Quigney, Theresa A., Issues in Teacher Education


Introduction

Perhaps one of the most controversial topics in the field of teacher education today is what constitutes an effective preservice program for preparing individuals to instruct students in the twenty-first century. Questions concerning the content of such teacher education programs as well as the most resourceful method of delivery of this content have arisen. A discussion of the merits of the approaches to teacher certification has also been compounded by issues relating to legal mandates such as the "highly qualified teacher" provision of the No Child Left Behind Act and job market realities, including teacher shortages in key instructional areas, one of which is special education, the focus of this article.

In response to such issues, alternative routes to teacher certification have appeared in various formats and levels of rigor. There has been much discussion regarding the benefits of these alternative approaches to certification in comparison with the more traditional route of university- sponsored programs of specific requirements and coursework.

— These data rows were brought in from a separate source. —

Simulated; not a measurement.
{"formula": "Tl5AcS4", "space_group": "C2/m", "property": "Bader charges", "method": {"name": "r²SCAN+rVV10, with Bader's analysis of the density", "program": "our DFT code", "known_error": "In our tests on over 100 crystals, our DFT code's and VASP's mean charges of an element differed by 0.01 e in the median, and by about 0.3 e at most, in perchlorates, where our DFT code's match a calculation with all the electrons."}, "notes": ["Sites are numbered by element in the order of the structure's list, and are given only where an element's atoms differ by 0.05 e or more.", "A Bader charge is not an oxidation state: in a salt it's usually smaller, and in an alloy it also counts how the atoms share the space.", "Our own script averages the atoms' charges, and gives any maximum of the density on a bond between two like atoms of a non-metal or metalloid to those atoms.", "The values leave out spin–orbit coupling.", "The remaining notes are on the crystal's structure and ground state.", "Without spin–orbit coupling, a narrow gap in r²SCAN+rVV10 of a compound of Sb, Te, Hg or Tl can be too wide as well as too narrow.", "With spin–orbit coupling a gap in r²SCAN+rVV10 is usually too narrow, so it needn't be nearer the real one than the gap without."], "values": {"mean_charges_e": {"Tl": 0.51, "Ac": 2.04, "S": -1.15}, "charges_of_unlike_sites_e": {"Tl1": 0.56, "Tl2": 0.47, "Tl3": 0.52, "S1": -1.08, "S2": -1.21}, "mean_basin_volumes_Å3": {"Tl": 31.2, "Ac": 24.4, "S": 30.0}}, "structure": {"cell": {"a": 18.446, "b": 4.327, "c": 8.291, "beta": 114.91}, "sites": [["Tl", "2a", 0, 0, 0], ["Tl", "4i", 0.2942, 0, 0.1878], ["Tl", "4i", 0.3467, 0, 0.7103], ["Ac", "2c", 0, 0, 0.5], ["S", "4i", 0.1669, 0, 0.5399], ["S", "4i", 0.4537, 0, 0.2282]], "relaxed_in": "r²SCAN+rVV10", "starting_structure": "a calculated one from the Alexandria database"}, "ground_state": {"method": "r²SCAN+rVV10", "program": "our DFT code", "energy_above_hull_meV_per_atom": 35, "magnetic_order": "none"}, "run_times": {"this_property": ["Our DFT code, r²SCAN+rVV10 single point with Bader charges (10 atoms, 135 k-points): 15 s on 16 vCPUs (Intel Xeon)."]}}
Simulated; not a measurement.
{"formula": "KSn(C2O4)F", "space_group": "P2_1/c", "property": "electric field gradients and quadrupole couplings", "method": {"name": "r²SCAN+rVV10", "program": "dft", "known_error": "In our tests on 74 crystals, 83 quadrupole couplings of various elements lay typically 10% from the measured ones, and within 25% four times in five, though small ones can be far off."}, "notes": ["The gradients are for atoms at rest. Vzz is the tensor's principal value of largest size. A coupling is the size of eQVzz/h, for the isotope's tabulated quadrupole moment Q (Stone, IAEA, INDC(NDS)-0833, 2021). A site's number counts its element's sites in the structure's order.", "Spin–orbit coupling is left out, which can move the gradients at and beside Sn. In our tests it moved some heavy elements' by next to nothing, and Bi's in Bi₂Se₃ by over half.", "The remaining notes are on the crystal's structure and ground state.", "The gap in r²SCAN+rVV10 is typically 20 to 30% too narrow, by our tests."], "caution": "Some of these results are doubtful; see the notes after them.", "values": {"sites": {"K": {"Vzz_1e21_V_per_m2": 1.97, "asymmetry": 0.64, "Vzz_axis": "at 80° to its shortest bond (to F)", "isotope": "39K", "quadrupole_coupling_size_MHz": 2.88, "highest_NQR_line_MHz": 1.53}, "Sn": {"Vzz_1e21_V_per_m2": -24.9, "asymmetry": 0.34}, "C1": {"Vzz_1e21_V_per_m2": 3.61, "asymmetry": 0.49}, "C2": {"Vzz_1e21_V_per_m2": 3.64, "asymmetry": 0.46}, "O1": {"Vzz_1e21_V_per_m2": -14.5, "asymmetry": 0.11, "isotope": "17O", "quadrupole_coupling_size_MHz": 9.0, "highest_NQR_line_MHz": 2.69}, "O2": {"Vzz_1e21_V_per_m2": 9.6, "asymmetry": 0.75, "isotope": "17O", "quadrupole_coupling_size_MHz": 5.94, "highest_NQR_line_MHz": 1.64}, "O3": {"Vzz_1e21_V_per_m2": -14.3, "asymmetry": 0.13, "isotope": "17O", "quadrupole_coupling_size_MHz": 8.85, "highest_NQR_line_MHz": 2.64}, "O4": {"Vzz_1e21_V_per_m2": -9.9, "asymmetry": 0.97, "isotope": "17O", "quadrupole_coupling_size_MHz": 6.13, "highest_NQR_line_MHz": 1.63}, "F": {"Vzz_1e21_V_per_m2": 8.1, "asymmetry": 0.32}}}, "structure": {"cell": {"a": 7.683, "b": 9.52, "c": 7.6, "beta": 112.05}, "sites": [["K", "4e", 0.1159, 0.3218, 0.416], ["Sn", "4e", 0.3512, 0.6839, 0.4534], ["C", "4e", 0.256, 0.517, 0.0513], ["C", "4e", 0.2929, 0.502, 0.8649], ["O", "4e", 0.2307, 0.0873, 0.6334], ["O", "4e", 0.2572, 0.6448, 0.1071], ["O", "4e", 0.3248, 0.1139, 0.3125], ["O", "4e", 0.2877, 0.6188, 0.7782], ["F", "4e", 0.0764, 0.627, 0.3664]], "relaxed_in": "r²SCAN+rVV10", "starting_structure": "a measured one from the Crystallography Open Database"}, "ground_state": {"method": "r²SCAN+rVV10", "program": "dft", "energy_above_hull_meV_per_atom": 126, "magnetic_order": "none"}, "notes_on_the_results": {"notes": ["Where the asymmetry is near 1, Vzz's sign and axis say little.", "The remaining notes are on the crystal's structure and ground state.", "Its volume ends 7% smaller than in the measured structure from which it began. The calculation leaves out thermal and zero-point expansion."]}, "run_times": {"this_property": ["r²SCAN+rVV10 single point with electric field gradients (36 atoms, 90 k-points): 21 s on 16 vCPUs (AMD EPYC)."]}}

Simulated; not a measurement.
{"formula": "Cs3Sc2PuTe6", "space_group": "C2/m", "property": "Bader charges", "method": {"name": "r²SCAN+rVV10, with Bader's analysis of the density", "program": "our DFT code", "known_error": "In our tests on over 100 crystals, our DFT code's and VASP's mean charges of an element differed by 0.01 e in the median, and by about 0.3 e at most, in perchlorates, where our DFT code's match a calculation with all the electrons."}, "notes": ["A Bader charge is not an oxidation state: in a salt it's usually smaller, and in an alloy it also counts how the atoms share the space.", "Our own script averages the atoms' charges, and gives any maximum of the density on a bond between two like atoms of a non-metal or metalloid to those atoms.", "The values leave out spin–orbit coupling.", "The remaining notes are on the crystal's structure and ground state.", "A partly filled 5f shell has several states in r²SCAN, and a calculation can end in one that is up to 0.1 eV per atom above the lowest, with another gap and another ranking of the magnetic orders.", "With moments on an open 5f shell, the gap in r²SCAN+rVV10 was typically one to two thirds of HSE06's in our tests, both without spin–orbit coupling, which may narrow them.", "r²SCAN+rVV10 can choose the wrong magnetic order, or give one to a crystal that really has none."], "caution": "The crystal's structure or ground state is in some doubt; see the notes after the results.", "values": {"mean_charges_e": {"Cs": 0.75, "Sc": 1.73, "Pu": 1.61, "Te": -1.22}, "mean_basin_volumes_Å3": {"Cs": 39.3, "Sc": 12.3, "Pu": 23.4, "Te": 46.9}}, "structure": {"cell": {"a": 7.655, "b": 13.283, "c": 9.158, "beta": 106.22}, "sites": [["Cs", "2a", 0, 0, 0], ["Cs", "4g", 0, 0.339, 0], ["Sc", "4h", 0, 0.1673, 0.5], ["Pu", "2d", 0, 0.5, 0.5], ["Te", "4i", 0.2113, 0, 0.6834], ["Te", "8j", 0.237, 0.325, 0.6861]], "relaxed_in": "r²SCAN+rVV10", "starting_structure": "a calculated one from the Alexandria database"}, "ground_state": {"method": "r²SCAN+rVV10", "program": "our DFT code", "energy_above_hull_meV_per_atom": 9, "magnetic_order": "antiferromagnetic"}, "notes_on_the_results": {"notes": ["The remaining notes are on the crystal's structure and ground state.", "The ground state's moments on plutonium are the spins alone, without the orbital moments that spin–orbit coupling brings. The real moments on plutonium, and their order, may be quite different, or they may vanish.", "In its magnetic order, a distortion strains the crystal by up to 0.2%, which is averaged out in the structure that is given.", "The ground state's band edges weren't searched for again with spin–orbit coupling, so its gap with that may be too wide."]}, "run_times": {"this_property": ["Our DFT code, r²SCAN+rVV10 single point with Bader charges (24 atoms, 60 k-points, spin-polarised): 6.2 min on 16 vCPUs (Intel Xeon)."]}}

Some of the advantages of alternative certification (AC) approaches reported in the professional literature include the ability to attract (a) a more diverse field of educators (Humphrey & Wechsler, 2007; Zeichner & Schulte, 2001), and (b) educators in areas of shortage such as science, mathematics (Honawar, 2007), and special education (Sindelar, Daunic, & Rennells, 2004), which assists in fulfilling crucial areas of personnel need (Burstein & Sears, 2008). Proponents of alternative routes to certification also emphasize the field-based preparation component in the programming (Humphrey & Wechsler) as well as the appeal of such approaches to more mature, capable individuals (Burstein & Sears) who are interested in teaching but not doing so through the more traditional methods for certification (Laczko-Kerr & Berliner, 2003).

In regard to the efficacy of these alternative approaches and/or the teachers certified through these programs, it appears that "research on the effects of teacher preparation programs with reduced requirements prior to teaching is scarce" (Boyd, Grossman, Lankford, Loeb, & Wyckoff, 2005, p. 2). Of the research that is available, the findings are often inconsistent (Humphrey & Wechsler, 2007) and inconclusive (Constantine et al., 2009). Some findings suggest that teachers certified through AC have effects on student performance comparable to those of traditionally trained teachers, while other studies tend to underscore the superiority of traditional teacher preparation options.

In their comparison of teachers prepared through alternative and traditional approaches, measured by instructional behaviors, student performance, and teacher perceptions, Miller, McKenna, and McKenna (1998) reported no major differentiation between the two groups. Goldhaber and Brewer (2000) found that students in mathematics who had teachers certified through an emergency route performed no more poorly than students whose teachers were credentialed through a more standard approach.

Nevertheless, special education research provides examples of the inadequacy of AC as compared to traditional teacher preparation. In a study of traditionally licensed teachers and teachers holding emergency provisional licenses, Nougaret, Scruggs, and Mastropieri (2005) found that, across all indicators on a teacher rating scale, those teachers licensed through a traditional route were assessed more favorably than were those with an emergency licensure. In their comparative research of traditional teacher preparation, district-university collaboratives, and add-on approaches at the district level, Sindelar et al. (2004) found that traditional preparation program completers surpassed other teachers on numerous criteria related to instruction. Further, in their study of personnel who teach students with emotional disturbance, Henderson, Klein, Gonzalez, and Bradley (2005) observed that these teachers were more liable to be certified through alternative programming than were other special education teachers and that they perceived themselves to be less competent in instructional activities, other than those associated with the assessment of and attending to behavioral issues. …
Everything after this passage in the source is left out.